- **DIRECTIONS FOR THIS TASK**:
What lines of the data include the string "reciprocal"? Copy them all.

Content starts

{"compound": "TiSiC2", "space_group": "P-4m2", "system": "uniaxial strain ∥ [100]: +1.6%", "method": "PET-OMAD-S (machine-learned potential)", "volume per atom [A^3/atom]": 11.7}
{"compound": "Cu2PdCoN", "space_group": "P4/mmm", "system": "(001) plane strained biaxially by -3%", "method": "PET-OMat-S (machine-learned potential)", "volume per atom [A^3/atom]": 11.1}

Computed values

1. CuPd$_3$Pt$_2$ in P4/mmm, no. 123: DFT (r2SCAN) DOS near E$_F$ (about ±0.4 eV) 1.283 states/eV per atom, Hill shear modulus 57.85 GPa, E$_{Hill}$ 158.9 GPa, stiffness matrix element C11 316.6 GPa, stiffness matrix element C12 136.1 GPa, stiffness matrix element C13 185.0 GPa
2. Al8C3N4 in R-3m: DFT (LDA) DOS near E$_F$ (about ±0.4 eV) 0.088 states/eV per atom
3. Cu$_4$Hf$_3$Ge$_2$ in P-62m, no. 189: r²SCAN-L DOS near E$_F$ (about ±0.4 eV) 0.333 states/eV per atom
4. Cu$_4$Pd$_5$ in I4/mmm, no. 139, Cu$_{\mathrm{Pd}}^{0}$ (next to 6 Cu and 6 Pd), 27-atom cell: r²SCAN+D3(BJ)-ATM DOS near E$_F$ (about ±0.4 eV) 0.778 states/eV per atom
5. Pt$_2$Te$_2$Se$_5$S$_3$ in P1, no. 1: optB88-vdW DOS near E$_F$ (about ±0.4 eV) 0.301 states/eV per atom
6. YZr2Pt9 in P4/mmm, neutral Pt vacancy (site 1 of 4), 24-atom cell: r²SCAN+SOC DOS near E$_F$ (about ±0.4 eV) 0.366 states/eV per atom
7. Al$_7$Zn$_4$Y$_3$ in P-1, no. 2, Y$_{\mathrm{Al}}^{0}$ (next to 5 Al, 2 Y and 3 Zn), 28-atom cell: vdW-DF-cx DOS near E$_F$ (about ±0.4 eV) 0.404 states/eV per atom
8. ZnCu$_2$Sc$_2$ in P4/mbm, no. 127: SG4 DOS near E$_F$ (about ±0.4 eV) 0.840 states/eV per atom
9. SnTa$_3$ in Pm-3n, no. 223, Mg$_{\mathrm{Ta}}$, 1 in 24: r²SCAN+SOC DOS near E$_F$ (about ±0.4 eV) 0.804 states/eV per atom
10. MgY3Cu8 in Cm, neutral Cu vacancy (site 1 of 4), 36-atom cell: hybrid DFT (HSE06) DOS near E$_F$ (about ±0.4 eV) 0.485 states/eV per atom
11. Ni$_5$CuTe$_8$ in I-4m2, no. 119, Mg$_{\mathrm{Ni}}$ (4-fold site), 1 in 10: DFT (r2SCAN) DOS near E$_F$ (about ±0.4 eV) 0.615 states/eV per atom
12. Hf2Zr2Ti3N7 in R3m, O substituting for N (site 2 of 7), 14.3% O: DFT (r2SCAN) DOS near E$_F$ (about ±0.4 eV) 0.383 states/eV per atom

Computed values

Zr2P (P-62m) was studied in PBEsol, where its mean density of states in a window of roughly ±0.2 eV centred on EF equals 0.679 states/eV per atom.
Within MACE-MPA-0 (machine-learned potential), GaHF (F-43m) (pressurized to 12 GPa) (remark: without LO-TO splitting) is found to have a maximum zone-center phonon frequency (no LO-TO splitting) of 543 1/cm.
Within PBE, AuAgZn2 (Fm-3m) (+0.8% biaxial strain parallel to (001)) (remark: doubtful) is found to have an E(ε) − E(0) of -0.422 meV per atom.
SnTaSeTe3 (P3m1) was studied in rev-vdW-DF2, where its cell volume per atom equals 28.1 Å3/atom.
Ir4Cd (R-3m) (+0.75% biaxial strain in the (0001) plane) was studied in LAK, where its mean density of states in a window of roughly ±0.2 eV centred on EF equals 0.867 states/eV per atom.
zinc-blende SiGe (F-43m) (-1.6% biaxial strain parallel to (001)) was studied in GFN1-xTB (tight binding), where its E(ε) − E(0) equals 4.422 meV per atom and its mean in-plane stress σ∥ (positive = tensile) equals -1.942 GPa.
InAlNSb (P3m1) (+2% strain along [0001], no Poisson relaxation) was studied in PBE, where its lowest optical-branch frequency at the BZ center (negative for an imaginary mode) equals 63.67 1/cm.
Within PBEsol, MnP-type PdGe (+1% biaxial strain parallel to (010)) is found to have a mean density of states in a window of roughly ±0.2 eV centred on EF of 0.299 states/eV per atom, an E(ε) − E(0) of 0.920 meV per atom and a mean in-plane stress σ∥ (positive = tensile) of 0.761 GPa.
Within PBE0@PBE, a two-dimensional crystal of WMoSe4 is found to have an E_vac − E_VBM of 5.76 eV.
Within PBEsol, InGaN2 (I-42d) (remark: doubtful: it includes the strain energy of another functional's geometry) is found to have a ΔEf of -0.44 eV/atom.
LaSi2TaO8 (I-4m2) was studied in revPBE, where its cell volume per atom equals 12.2 Å3/atom.
Al4Se3S (P3m1) (same cell size and shape as Ga4Se3S) was studied in LDA, where its reciprocal of the direction-averaged inverse hole effective mass equals 0.418 mₑ.
SnSi2O6 (C222) was studied in SevenNet-0 (machine-learned potential), where its ΔEf equals -2.32 eV/atom.
Within PBEsol, BaSrZr2O6 (Amm2) (+3.38% shear strain between [100] and [010]) is found to have a calculated band gap of 3.09 eV.
Within LDA, Ni3AgCu2Bi2 (Pmm2) (-0.8% axial strain in the [010] direction) is found to have a mean density of states in a window of roughly ±0.2 eV centred on EF of 0.649 states/eV per atom.
Within r²SCAN, PbSi9 (I-4) is found to have a unit-cell edge length a of 8.798 Å, a c-axis length of 5.577 Å, a mass density of 3.539 g/cm^3, a mean NN distance of 2.383 Å, a distance from lead to the closest atom in its first coordination shell of 2.629 Å and a longest Pb bond length in the first coordination shell of 2.629 Å.
A sheet of Re2SSe3 (on the lattice of W2SSe3) was studied in PBE, where its mean NN distance equals 2.464 Å, its separation of the outermost nuclei along the surface normal equals 3.545 Å and its average distance from the Re site to its 6 nearest neighbors equals 2.527 Å.
Within PBEsol, Li3Ti2Ir3B (R3m) (same cell size and shape as Li3Zr2Ir3B) is found to have a mean density of states in a window of roughly ±0.2 eV centred on EF of 0.701 states/eV per atom, a spin polarization near the Fermi level of 12.19 % and a largest atomic spin magnetic moment of 0.134 μ_B.
Within HSE06@PBE, Cd4CCl4 (I4/mmm) is found to have a calculated minimum direct band gap of 1.819 eV.
Within SevenNet-0+D3(BJ) (machine-learned potential), InGa3Te2Se2 (P3m1) (-0.8% biaxial strain parallel to (0001)) is found to have a cell volume per atom of 28.0 Å3/atom.
Within revTPSS, CaSnZnO3 (P4mm) (pressurized to 2 GPa) is found to have a calculated minimum direct band gap of 0.658 eV.
Ga8Se7S (P3m1) (+0.5% biaxial strain in the (0001) plane) was studied in PBE+D3(BJ), where its E(ε) − E(0) equals 0.321 meV per atom and its mean in-plane stress σ∥ (positive = tensile) equals 0.546 GPa.
Within PBEsol, SiSn (Cm) is found to have a unit-cell edge length a of 14.11 Å, a unit cell dimension b of 4.209 Å, a c-axis length of 7.319 Å, a mass density of 4.553 g/cm^3, a mean NN distance of 2.512 Å and a β (conventional cell) of 99.84 °.
Within PBE, VNiF (R3m) (-0.75% biaxial strain in the (0001) plane) is found to have a calculated band gap of 0.00 eV.
Cd4Zn2S3Se3 (P3m1) (+1.5% shear strain between [11-20] and [0001]) was studied in PBEsol, where its CBM effective mass equals 0.09 mₑ.
Within HSE06@PBE, Ga3AlN4 (Cm) (-3% uniaxial strain along [001]) is found to have a calculated minimum direct band gap of 3.693 eV. As measured, Ga3AlN4 (alloy, P63mc) has a band gap of 3.95 eV (film, 106 nm, 300 K, spectroscopic ellipsometry).
CoNiSi2 (P21) was studied in MACE-MPA-0 (machine-learned potential), where its cell volume per atom equals 10.9 Å3/atom.
Within PBE, TiTa (P-3m1) is found to have a cell volume per atom of 18.1 Å3/atom.
Mg5ZnO6 (P2/m) (-3.6% strain along [001], no Poisson relaxation) was studied in PBE, where its mean NN distance equals 2.096 Å, its distance from magnesium to the closest atom in its first coordination shell equals 2.086 Å and its longest Mg bond length in the first coordination shell equals 2.113 Å.
Pt2Pd2GeSi3 (Pm) (-4.5% biaxial strain in the (001) plane) was studied in SCAN, where its calculated band gap equals 0.00 eV.
BiGaS3 (R3c) was studied in r²SCAN, where its reciprocal of the direction-averaged inverse hole effective mass equals 0.543 mₑ.
TiSiC2 (P63mc) was studied in r²SCAN (remark: doubtful: it includes the strain energy of another functional's geometry), where its ΔEf equals -0.23 eV/atom.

Content ends

- **YOUR RESPONSE**:
Al4Se3S (P3m1) (same cell size and shape as Ga4Se3S) was studied in LDA, where its reciprocal of the direction-averaged inverse hole effective mass equals 0.418 mₑ.
BiGaS3 (R3c) was studied in r²SCAN, where its reciprocal of the direction-averaged inverse hole effective mass equals 0.543 mₑ.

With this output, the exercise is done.